Johnson was born in Barrow upon Soar, Leicestershire, England, the son of local policeman Alfred Johnson and Beatrice May Johnson. Johnson was close to his uncle, Charlie Rosswell, who had won the Military Cross with the Royal Fusiliers in the Great War. His uncle’s stories inspired his nephew to seek adventure. Seeing the potential in Johnnie, Charlie paid for his education at Loughborough Grammar School. According to his brother Ross, during his time there, Johnson was always getting into mischief. He was nearly expelled after refusing punishment for a misdemeanour, believing it to be unjustified: "he was very principled and simply dug his heels in".

Among Johnson's other hobbies and interests was hunting and sports. He would hunt rabbits and birds in the local countryside. Johnson continued to play rugby in his spare time as well. In 1938 Johnson sustained a broken collar bone playing for Chingford Rugby Club near Epping Forest. Johnson was treated but later found out the wound had been wrongly set and thus did not heal properly which would cause him difficulty.

Soon afterward, Johnson attended University of Nottingham, where he qualified as a civil engineer, aged 22. Johnson became an surveyor at Melton Urban District Council before progressing to assistant engineer with Chigwell Urban District Council HQ at Loughton.

Keen to follow up his interest in aviation and forge a career, Johnson started taking flying lessons at his own expense.
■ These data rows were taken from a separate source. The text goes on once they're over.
Estimates from a network trained on simulations for real and hypothetical materials:

Si12C63O7H18 glass (at.%, 2.606 g/cc) | ML-r2SCAN+rVV10 (remark: a learned potential made the glass) | mean bond length: 1.60 Å
a-SiBCaO$_x$N$_y$ (Si:B:Ca = 72:22:6, O:N = 34:66) | ML-r2SCAN+rVV10 (remark: a learned potential made the glass) | mean bond length: 1.74 Å
Hf53C47 glass (at.%, 2.289 g/cc) | ML-r2SCAN+rVV10 (remark: a learned potential made the glass) | mean bond length: 2.21 Å
(SnO2)0.57(In2O3)0.212(MgO)0.218 glass | ML-r2SCAN+rVV10 (remark: a learned potential made the glass) | mean bond length: 2.10 Å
## amorphous ZrO2–largely disordered La3Hf interface, with 4.5 interfacial O atoms per nm²
ML-r²SCAN results
remark: a learned potential made the glass
unrelaxed work of separation: 4.41 J/m²

## amorphous ZrO2–largely disordered ScW interface
ML-r²SCAN results
remark: a learned potential made the glass
unrelaxed work of separation: 4.88 J/m²

## amorphous SiO2–PdTi interface
ML-r²SCAN results
remark: a learned potential made the glass
unrelaxed work of separation: 1.71 J/m²

## amorphous Al2O3–NbMo interface, with 7 interfacial O atoms per nm²
ML-r²SCAN results
remark: a learned potential made the glass
unrelaxed work of separation: 2.13 J/m²

## amorphous HfO2–HfAu interface
ML-r²SCAN results
remark: a learned potential made the glass
unrelaxed work of separation: 3.26 J/m²

## crystalline Zr3VN4 on amorphous ZrO2 with 4.5 O/nm² between them
ML-r²SCAN results
remark: a learned potential made the glass
unrelaxed work of separation: 5.16 J/m²

## amorphous HfO2–LaGa interface
ML-r²SCAN results
remark: a learned potential made the glass
unrelaxed work of separation: 2.84 J/m²

## AlZn on amorphous HfO2 with 4.5 O/nm² between them
ML-r²SCAN results
remark: a learned potential made the glass
unrelaxed work of separation: 3.46 J/m²

## amorphous ZrO2–crystalline CrN interface, with 2 interfacial O atoms per nm²
ML-r²SCAN results
remark: a learned potential made the glass
unrelaxed work of separation: 3.21 J/m²

## amorphous ZrO2–Cu3Ru interface, with 4.5 interfacial O atoms per nm²
ML-r²SCAN results
remark: a learned potential made the glass
unrelaxed work of separation: 2.66 J/m²

## amorphous HfO2–Y3Fe interface
ML-r²SCAN results
remark: a learned potential made the glass
unrelaxed work of separation: 3.56 J/m²

## amorphous Al2O3–TaSi interface, with 4.5 interfacial O atoms per nm²
ML-r²SCAN results
remark: a learned potential made the glass
unrelaxed work of separation: 2.45 J/m²

## amorphous ZrO2–CdZr interface
ML-r²SCAN results
remark: a learned potential made the glass
unrelaxed work of separation: 2.16 J/m²

## Co3Sc on amorphous HfO2 with 7 O/nm² between them
ML-r²SCAN results
remark: a learned potential made the glass
unrelaxed work of separation: 3.76 J/m²

## amorphous ZrO2–AuCa interface
ML-r²SCAN results
remark: a learned potential made the glass
unrelaxed work of separation: 2.45 J/m²

## amorphous HfO2–CoNi interface, with 2 interfacial O atoms per nm²
ML-r²SCAN results
remark: a learned potential made the glass
unrelaxed work of separation: 2.31 J/m²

- P63/mmc Sc2O2S(0001) on Cmc21 Ag5SbS4(110): ML-r²SCAN+rVV10 with HSE06 band edges band offset CBM(film) − CBM(substrate) 1.41 eV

A fitted model's guesses for known or invented materials (not calculations)

## Ti3Al [Pm-3m]
ML-r²SCAN results
mean linear thermal expansion at 300 K: 8 ppm/K

## KPt2Se3 [R-3m]
ML-r2SCAN+rVV10, quasi-harmonic to first order results
mean linear thermal expansion at 300 K by r2SCAN: 13 10⁻⁶/K

## Ba-Rh-Pt compound Ba₁₂RhPt₅ [C2/m, monoclinic]
ML-r²SCAN results
mean linear thermal expansion at 300 K: 15 ppm/K

## gold arsenide AuAs₂ [Fm-3m, cubic]
ML-r²SCAN results
mean linear thermal expansion at 300 K: 13 ppm/K

## Cr1 Ga1 Mn2 Rh2 Ru2 [Pmc2₁, orthorhombic]
ML-r²SCAN results
mean linear thermal expansion at 300 K: 10 ppm/K

## Rh7B3 [P63mc]
ML-r²SCAN results
mean linear thermal expansion at 300 K: 8 ppm/K

## Co29Pt11 [Pm-3m]
ML-r2SCAN, quasi-harmonic to first order results
mean linear thermal expansion at 300 K by r2SCAN: 11 10⁻⁶/K

## RuW2O6 [P42/mnm]
ML-r2SCAN, quasi-harmonic to first order results
mean linear thermal expansion at 300 K by r2SCAN: 3 10⁻⁶/K

## manganese carbonate [R-3c, rhombohedral]
ML-r2SCAN+U results
mean linear thermal expansion at 300 K: 10 ppm/K

## Cu-Pd-Be compound CuPd₂Be₁₅ [P-6m2, hexagonal]
ML-r2SCAN, quasi-harmonic to first order results
mean linear thermal expansion at 300 K by r2SCAN: 11 10⁻⁶/K

## Be1 Cd1 Ga3 Na15 O14 [P4/nmm, tetragonal]
ML-r2SCAN, quasi-harmonic to first order results
mean linear thermal expansion at 300 K by r2SCAN: 18 10⁻⁶/K

## aluminum cerium sulfide Al₄CeS₈ [R-3m, rhombohedral]
ML-r2SCAN, quasi-harmonic to first order results
mean linear thermal expansion at 300 K by r2SCAN: 11 10⁻⁶/K

## Cu1 In1 Si1 Te4 [I-4, tetragonal]
ML-r2SCAN+rVV10, quasi-harmonic to first order results
mean linear thermal expansion at 300 K by r2SCAN: 10 10⁻⁶/K

## Nb5Mn [P4/mmm]
ML-r2SCAN, quasi-harmonic to first order results
mean linear thermal expansion at 300 K by r2SCAN: 8 10⁻⁶/K

## Sc2MgPt3 [P4/mmm]
ML-r²SCAN results
mean linear thermal expansion at 300 K: 13 ppm/K

## Sc2Ni3IrGe4 [Pca21]
ML-r²SCAN results
mean linear thermal expansion at 300 K: 11 ppm/K

## As1 Ga2 Sb1 [P-4m2, tetragonal]
ML-r2SCAN+rVV10 results
mean linear thermal expansion at 300 K: 7 ppm/K

## magnesium orthosilicate [P1, triclinic]
ML-r2SCAN, quasi-harmonic to first order results
mean linear thermal expansion at 300 K by r2SCAN: 4 10⁻⁶/K

## Zr5Co3 [P63/mcm]
ML-r²SCAN results
mean linear thermal expansion at 300 K: 9 ppm/K

## Cu1 Ir1 Os7 Si10 [R3, rhombohedral]
ML-r2SCAN, quasi-harmonic to first order results
mean linear thermal expansion at 300 K by r2SCAN: 5 10⁻⁶/K

## Ga2SiTe [I-42d]
ML-r2SCAN+rVV10, quasi-harmonic to first order results
mean linear thermal expansion at 300 K by r2SCAN: 7 10⁻⁶/K

## Ir7 Ni1 P7 Zr12 [P4₂/nnm, tetragonal]
ML-r²SCAN results
mean linear thermal expansion at 300 K: 8 ppm/K

## strontium nickel titanium sulfide SrNiTiS₃ [P2₁/m, monoclinic]
ML-r2SCAN, quasi-harmonic to first order results
mean linear thermal expansion at 300 K by r2SCAN: 15 10⁻⁶/K

## barium ruthenium oxide Ba₃Ru₂O₇ [I4/mmm, tetragonal]
ML-r2SCAN, quasi-harmonic to first order results
mean linear thermal expansion at 300 K by r2SCAN: 10 10⁻⁶/K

He applied to join the Auxiliary Air Force (RAA) but encountered some of the social problems that were rife in British society at the time. Britain remained extremely hierarchical. Most officers were former public schoolboys. Johnson remembers:

I went along for this interview and the senior officer there, knowing that I came from Leicestershire, said "With whom do you hunt, Johnson? I said, "Hunt, Sir?" He said, "Yes Johnson, hunt; with whom do you hunt? I said, "Well I don't hunt, Sir, I shoot". He said, "Oh well, thank you then, Johnson, that will be all!" Had I been socially acceptable, however, by (fox) hunting with Lord so-and-so, things would have been different, but back then, that is what Auxiliaries were like, and do not forget that many members were of independent means, which I was certainly wasn't.

As the war clouds gathered in the aftermath of the Munich Crisis, the standards of the RAF were relaxed, however, as the service expanded and brought in men from ordinary social backgrounds. Johnson re-applied to the AAF. He was curtly informed that sufficient pilots were already available but there were some vacancies in the balloon squadrons. Johnson rejected the offer.

Inspired by some Chingfrod friends that had joined, Johnson applied again to join the Royal Air Force Volunteer Reserve. He was rejected on the grounds that there were too many applicants for vacancies. He then joined the Leicestershire Yeomanry, where the injury was not a bar to recruitment. Johnson was still keen to serve his country, so he joined the Territorial Army unit because he was in a reserved occupation. If war came he had "no intention of seeing out the duration building air raid shelters or supervising decontamination squads". Soon afterward, Johnson received a letter from the VR, offering him a post in the organisation, which he accepted.